Saturday, 30 May 2026

Jajabara in the US of A Part VII: Harlem Hugged Me Tight

Everyone said — leave the car in Philadelphia, take the train.

I followed the advice, which for someone who had spent the better part of this trip ignoring plans and inventing alternatives, felt like a small act of maturity. The Jetta was returned. I boarded the train. New York arrived the way New York always does — suddenly, loudly, without preamble, as if it had been there all along and you were the one who had taken too long.

I had been here before. In 2013, I had stayed with a friend in Brooklyn — the New York of neighbourhoods and bridges and a slightly more human scale. This time I was on my own, and I had made a decision before I arrived. I was going to stay in Harlem.

The reasons were known and unknown to me, even as I made the choice. Maybe it was the name and its ring — Harlem, a word that carries its own music. Maybe it was the stories, the history, the Harlem Renaissance and everything it had meant for Black art and culture and identity in America. Maybe it was simply that after days of rust belt loneliness and West Virginia woods and Philadelphia's revolutionary ghosts, I wanted to be somewhere that felt unguarded. Somewhere with no pretence.

Harlem delivered. And then some.



It hugged me from day one.

I stepped out for lunch and found Sylvia's — the famous soul food restaurant on Lenox Avenue that has been feeding Harlem since 1962. The food was the kind that makes you understand immediately why it is called soul food — generous, warm, deeply seasoned, the culinary equivalent of a tight embrace. I ate well. I felt welcomed by the meal itself.

The days that followed had their own rhythm. Mornings on 125th Street, walking up and down the spine of the neighbourhood, ducking into small museums and bookshops that rewarded the unhurried browser. The Apollo Theatre — that legendary stage where Ella Fitzgerald won her first amateur night, where James Brown recorded a live album, where Harlem's cultural heartbeat has been measured for nearly a century. I stood outside it for a while, then went in, then stood some more.

In the small parks, people sat and smoked and danced with the particular joy of people who have decided that joy is not something to be postponed. No occasion required. No audience needed. An afternoon, a park bench, some music and some weed, and the simple business of being alive in a neighbourhood that knows how to live. I watched, I absorbed, I was grateful to be allowed to witness it.

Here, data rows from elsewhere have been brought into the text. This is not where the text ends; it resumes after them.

ML-r²SCAN gives non-crystalline Si0.88Sc0.12O1.363N0.385 (remark: a learned potential made the glass) an energy of formation per atom of -2.51 eV per atom.

ML-r²SCAN predicts that non-crystalline Al0.53Ta0.24Si0.23O1.067N0.525 (remark: a learned potential made the glass) has an energy of formation per atom of -2.34 eV per atom.

ML-r²SCAN gives non-crystalline 27.3Al2O3·50.3TiO2·12.6Ta2O5·9.8SiO2 (remark: a learned potential made the glass) an energy of formation per atom of -2.99 eV per atom.

ML-r²SCAN gives non-crystalline Si0.8Sr0.11Sc0.09O1.607N0.159 (remark: a learned potential made the glass) an energy of formation per atom of -2.83 eV per atom.

ML-r²SCAN+D3 predicts that non-crystalline Ga22Ge43Si4Se31 (remark: a learned potential made the glass) has an energy of formation per atom of -0.23 eV per atom.

ML-r²SCAN gives non-crystalline 73.1SiO2·19.8Al2O3·7.2TiO2 (remark: a learned potential made the glass) an energy of formation per atom of -2.98 eV per atom.

ML-r²SCAN+D3 predicts that non-crystalline Si8As11Te81 (remark: a learned potential made the glass) has an energy of formation per atom of 0.10 eV per atom.

ML-r²SCAN gives non-crystalline 63.8SiO2·29.8TiO2·6.4Y2O3 (remark: a learned potential made the glass) an energy of formation per atom of -3.06 eV per atom.

ML-r²SCAN predicts that non-crystalline 83.7SiO2·12.8Al2O3·3.5Ta2O5 (remark: a learned potential made the glass) has an energy of formation per atom of -2.94 eV per atom.

ML-r²SCAN gives non-crystalline 56.2Ga2O3·43.8MgO (remark: a learned potential made the glass) an energy of formation per atom of -2.38 eV per atom.

ML-r²SCAN gives non-crystalline 63.1Al2O3·17.1La2O3·12.6SiO2·7.2TiO2 (remark: a learned potential made the glass) an energy of formation per atom of -3.26 eV per atom.

ML-r²SCAN+D3 gives non-crystalline Ge5Se87S8 (remark: a learned potential made the glass) an energy of formation per atom of 0.05 eV per atom.

ML-r²SCAN predicts that non-crystalline Si0.7Y0.25Al0.05O0.944N0.604 (remark: a learned potential made the glass) has an energy of formation per atom of -2.36 eV per atom.

ML-r²SCAN gives non-crystalline (SiO2)0.87(Ta2O5)0.079(Y2O3)0.051 (remark: a learned potential made the glass) an energy of formation per atom of -2.99 eV per atom.

ML-r²SCAN+D3 gives amorphous As38Ga18Se32Te12 (remark: a learned potential made the glass) an energy of formation per atom of -0.17 eV per atom.

ML-r²SCAN predicts that non-crystalline 60.5SiO2·31.4TiO2·8.1La2O3 (remark: a learned potential made the glass) has an energy of formation per atom of -3.08 eV per atom.

ML-r²SCAN+D3 predicts that amorphous Ge19As18S63 (remark: a learned potential made the glass) has an energy of formation per atom of -0.19 eV per atom.

ML-r²SCAN predicts that non-crystalline (SiO2)0.86(TiO2)0.14 (remark: a learned potential made the glass) has an energy of formation per atom of -2.94 eV per atom.

ML-r²SCAN predicts that a-Mg0.73Si0.27OxNy (N/(N+O) = 0.05) (remark: a learned potential made the glass) has an energy of formation per atom of -2.79 eV per atom.

ML-r²SCAN+D3 gives non-crystalline Ge56Te44 (remark: a learned potential made the glass) an energy of formation per atom of 0.06 eV per atom.

ML-r²SCAN+D3 gives non-crystalline Si15As16Sb16Te41S12 (remark: a learned potential made the glass) an energy of formation per atom of -0.06 eV per atom.

ML-r²SCAN gives non-crystalline Si0.55Al0.45O1.226N0.366 (remark: a learned potential made the glass) an energy of formation per atom of -2.50 eV per atom.

ML-r²SCAN predicts that non-crystalline Si0.83Ta0.1Sc0.07O1.008N0.672 (remark: a learned potential made the glass) has an energy of formation per atom of -2.11 eV per atom.

ML-r²SCAN gives non-crystalline 61.9Al2O3·28.6Y2O3·9.5TiO2 (remark: a learned potential made the glass) an energy of formation per atom of -3.34 eV per atom.

ML-r²SCAN+D3 predicts that non-crystalline As66Se34 (remark: a learned potential made the glass) has an energy of formation per atom of 0.05 eV per atom.

ML-r²SCAN+D3 gives amorphous As18Ge14Si10S58 (remark: a learned potential made the glass) an energy of formation per atom of -0.30 eV per atom.

ML-r²SCAN gives non-crystalline Si0.96Y0.04O1.566N0.276 (remark: a learned potential made the glass) an energy of formation per atom of -2.60 eV per atom.

ML-r²SCAN+D3 predicts that non-crystalline Ge33Si21Se46 (remark: a learned potential made the glass) has an energy of formation per atom of -0.12 eV per atom.

ML-r²SCAN gives amorphous Si55Mg23V16Ti6 oxide (remark: a learned potential made the glass) an energy of formation per atom of -2.87 eV per atom.

ML-r²SCAN+D3 gives non-crystalline Sn5Si16Te47Se32 (remark: a learned potential made the glass) an energy of formation per atom of -0.11 eV per atom.

ML-r²SCAN+D3 gives non-crystalline As15Sb25Se31S29 (remark: a learned potential made the glass) an energy of formation per atom of -0.13 eV per atom.

ML-r²SCAN+D3 gives non-crystalline Ge8As26Se32S34 (remark: a learned potential made the glass) an energy of formation per atom of -0.08 eV per atom.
ML-HSE06+SOC gives the In0.5Al0.5As0.5Sb0.5–CdSe0.3125S0.6875 heterointerface on CdS0.5Se0.5(110) (remark: this method failed a lab check) a hole barrier from the first layer into the second of 1.47 eV.
ML-HSE06+SOC gives the Al0.3125In0.6875P–Ga0.5625Al0.4375As heterointerface on GaAs(001) (remark: this method failed a lab check) a hole barrier from the first layer into the second of -0.32 eV.
ML-HSE06+SOC predicts that In0.3125Ga0.6875As/Al0.1875Ga0.8125As on AlAs(001) (remark: this method failed a lab check) has a hole barrier from the first layer into the second of 0.23 eV.
ML-HSE06+SOC gives the AlSb–In0.125Al0.875As0.1875Sb0.8125 heterointerface on In0.25Ga0.75As(001) (remark: this method failed a lab check) a hole barrier from the first layer into the second of 0.06 eV.
ML-HSE06+SOC predicts that the In0.25Al0.4375Ga0.3125As–MgTe0.125S0.875 heterointerface on GaAs(001) (remark: this method failed a lab check) has a hole barrier from the first layer into the second of 1.48 eV.
ML-HSE06+SOC gives the Ga0.5625Al0.4375As–In0.125Al0.875As0.4375P0.5625 heterointerface on GaAs(001) (remark: this method failed a lab check) a hole barrier from the first layer into the second of 0.47 eV.
ML-HSE06+SOC predicts that the Si0.625Ge0.25Sn0.125–Cd0.1875Mg0.8125S0.9375Te0.0625 heterointerface on Ge(001) (remark: this method failed a lab check) has a hole barrier from the first layer into the second of 1.90 eV.
ML-HSE06+SOC gives the InAs–In0.4375Al0.1875Ga0.375As0.5Sb0.5 heterointerface on InP(001) (remark: this method failed a lab check) a hole barrier from the first layer into the second of -0.32 eV.
ML-HSE06+SOC gives the Ge0.09375Si0.90625–Ge0.625Si0.375 heterointerface on GaAs(110) (remark: this method failed a lab check) a hole barrier from the first layer into the second of -0.29 eV.
ML-HSE06+SOC predicts that the Si0.1875Ge0.75Sn0.0625–Sn0.09375Ge0.90625 heterointerface on InP(110) (remark: this method failed a lab check) has a hole barrier from the first layer into the second of -0.09 eV.
ML-HSE06+SOC predicts that the ZnTe–CdTe heterointerface on CdTe(001) (remark: this method failed a lab check) has a hole barrier from the first layer into the second of 0.20 eV.
ML-HSE06+SOC gives the ZnO–Ga0.4375Al0.5625N heterointerface on In0.0625Al0.9375N(10−10) (remark: this method failed a lab check) a hole barrier from the first layer into the second of 0.57 eV.
ML-HSE06+SOC gives the ZnTe0.0625Se0.9375–Si heterointerface on GaAs(110) (remark: this method failed a lab check) a hole barrier from the first layer into the second of -0.76 eV.
ML-HSE06+SOC predicts that AlSb/InAs0.375P0.625 on In0.8125Al0.1875As(001) (remark: this method failed a lab check) has a hole barrier from the first layer into the second of 0.54 eV.
ML-HSE06+SOC gives the GaSb0.8125As0.1875–Al0.125Ga0.875As0.5625Sb0.4375 heterointerface on GaSb(001) (remark: this method failed a lab check) a hole barrier from the first layer into the second of 0.12 eV.
ML-HSE06+SOC gives the GaSb0.25As0.75–Zn0.75Mg0.25S0.5625Se0.4375 heterointerface on Si0.625Ge0.375(110) (remark: this method failed a lab check) a hole barrier from the first layer into the second of 2.00 eV.
ML-HSE06+SOC gives the Al0.875In0.125P–Ga0.75In0.25P heterointerface on GaAs(110) (remark: this method failed a lab check) a hole barrier from the first layer into the second of -0.45 eV.
ML-HSE06+SOC gives the Ga0.3125In0.6875As–AlAs0.3125P0.5Sb0.1875 heterointerface on GaAs(001) (remark: this method failed a lab check) a hole barrier from the first layer into the second of 0.61 eV.
ML-HSE06+SOC gives the In0.375Ga0.625As0.875Sb0.125–Al0.625Ga0.375As0.0625Sb0.9375 heterointerface on GaSb(001) (remark: this method failed a lab check) a hole barrier from the first layer into the second of 0.01 eV.
ML-HSE06+SOC predicts that the InP0.5625As0.4375–InP0.8125As0.1875 heterointerface on InP0.75Sb0.25(001) (remark: this method failed a lab check) has a hole barrier from the first layer into the second of 0.06 eV.
ML-HSE06+SOC gives In0.4375Al0.125Ga0.4375As/Cd0.9375Mg0.0625S0.875Te0.125 on InP(001) (remark: this method failed a lab check) a hole barrier from the first layer into the second of 0.91 eV.
ML-HSE06+SOC gives the In0.375Ga0.625As0.4375P0.5625–In0.75Al0.25As0.25P0.75 heterointerface on GaAs(001) (remark: this method failed a lab check) a hole barrier from the first layer into the second of 0.13 eV.
ML-HSE06+SOC predicts that the In0.3125Al0.6875As0.125Sb0.875–Ga0.9375In0.0625Sb heterointerface on GaSb(001) (remark: this method failed a lab check) has a hole barrier from the first layer into the second of -0.30 eV.
ML-HSE06+SOC gives the Al0.5625Ga0.4375As0.3125Sb0.6875–Ga0.75Al0.25Sb heterointerface on InAs(001) (remark: this method failed a lab check) a hole barrier from the first layer into the second of -0.25 eV.
ML-HSE06+SOC predicts that the Al0.5In0.5Sb–Ga0.25In0.75Sb heterointerface on Hg0.5Cd0.5Te(001) (remark: this method failed a lab check) has a hole barrier from the first layer into the second of -0.18 eV.
ML-HSE06+SOC gives InAs0.25P0.75/In0.5625Ga0.4375Sb on Al0.5625Ga0.4375Sb(001) (remark: this method failed a lab check) a hole barrier from the first layer into the second of -0.87 eV.
ML-HSE06+SOC predicts that the InSb0.125As0.875–In0.1875Al0.8125As0.625P0.375 heterointerface on GaAs(001) (remark: this method failed a lab check) has a hole barrier from the first layer into the second of 1.11 eV.
ML-HSE06+SOC gives the ZnSe–Si0.75Ge0.125Sn0.125 heterointerface on Ge0.9Sn0.1(001) (remark: this method failed a lab check) a hole barrier from the first layer into the second of -1.04 eV.
ML-HSE06+SOC gives In0.3125Ga0.6875As0.125Sb0.875/In0.5Ga0.5As0.25Sb0.75 on In0.475Al0.525As(001) (remark: this method failed a lab check) a hole barrier from the first layer into the second of 0.05 eV.
ML-HSE06+SOC predicts that the In0.875Al0.125P0.9375Sb0.0625–Ga0.8125In0.1875Sb heterointerface on Al0.0625Ga0.9375Sb(001) (remark: this method failed a lab check) has a hole barrier from the first layer into the second of -0.77 eV.
ML-HSE06+SOC predicts that the GaN–Al0.8125In0.1875N heterointerface on Al0.5625Ga0.4375N(0001) (remark: this method failed a lab check) has a hole barrier from the first layer into the second of 0.31 eV.
ML-HSE06+SOC predicts that In0.625Ga0.375Sb/In0.25Ga0.75Sb on InAs(001) (remark: this method failed a lab check) has a hole barrier from the first layer into the second of 0.11 eV.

Harlem Nights — the club — gave me an evening of exactly what the name promises. The neighbourhood, I discovered, does not perform its warmth. It simply has it, the way some people do, effortlessly and without thinking about it.



I had wanted, badly, to watch Hamilton on Broadway.

Alexander Hamilton — the immigrant who became the first Secretary of the Treasury, the man whose portrait I had seen on the ten dollar bill, whose story had been turned into a musical that the whole world seemed to have seen except me. Hamilton Grange, his home in Harlem, was one of my stops — the modest house where the great man had lived, tucked improbably into the neighbourhood that now carries his story in ways he could not have imagined. I visited. I paid my respects.

But Hamilton the musical was sold out. Completely, finally, unapologetically sold out.

I settled for Chicago at Broadway instead, which turned out to be no settling at all. The show was sensuous — a pure delight for the senses, jazz and style and showmanship woven together into something that made you understand why Broadway is Broadway. I left the theatre buzzing in the way that only live performance, done at its absolute best, can produce.

Dinner one evening was at Bubba Gump Shrimp Company at Times Square — touristy, cheerful, entirely unapologetic about being both, the shrimp excellent and the Times Square circus doing its thing outside the windows. I ate and watched the world perform itself.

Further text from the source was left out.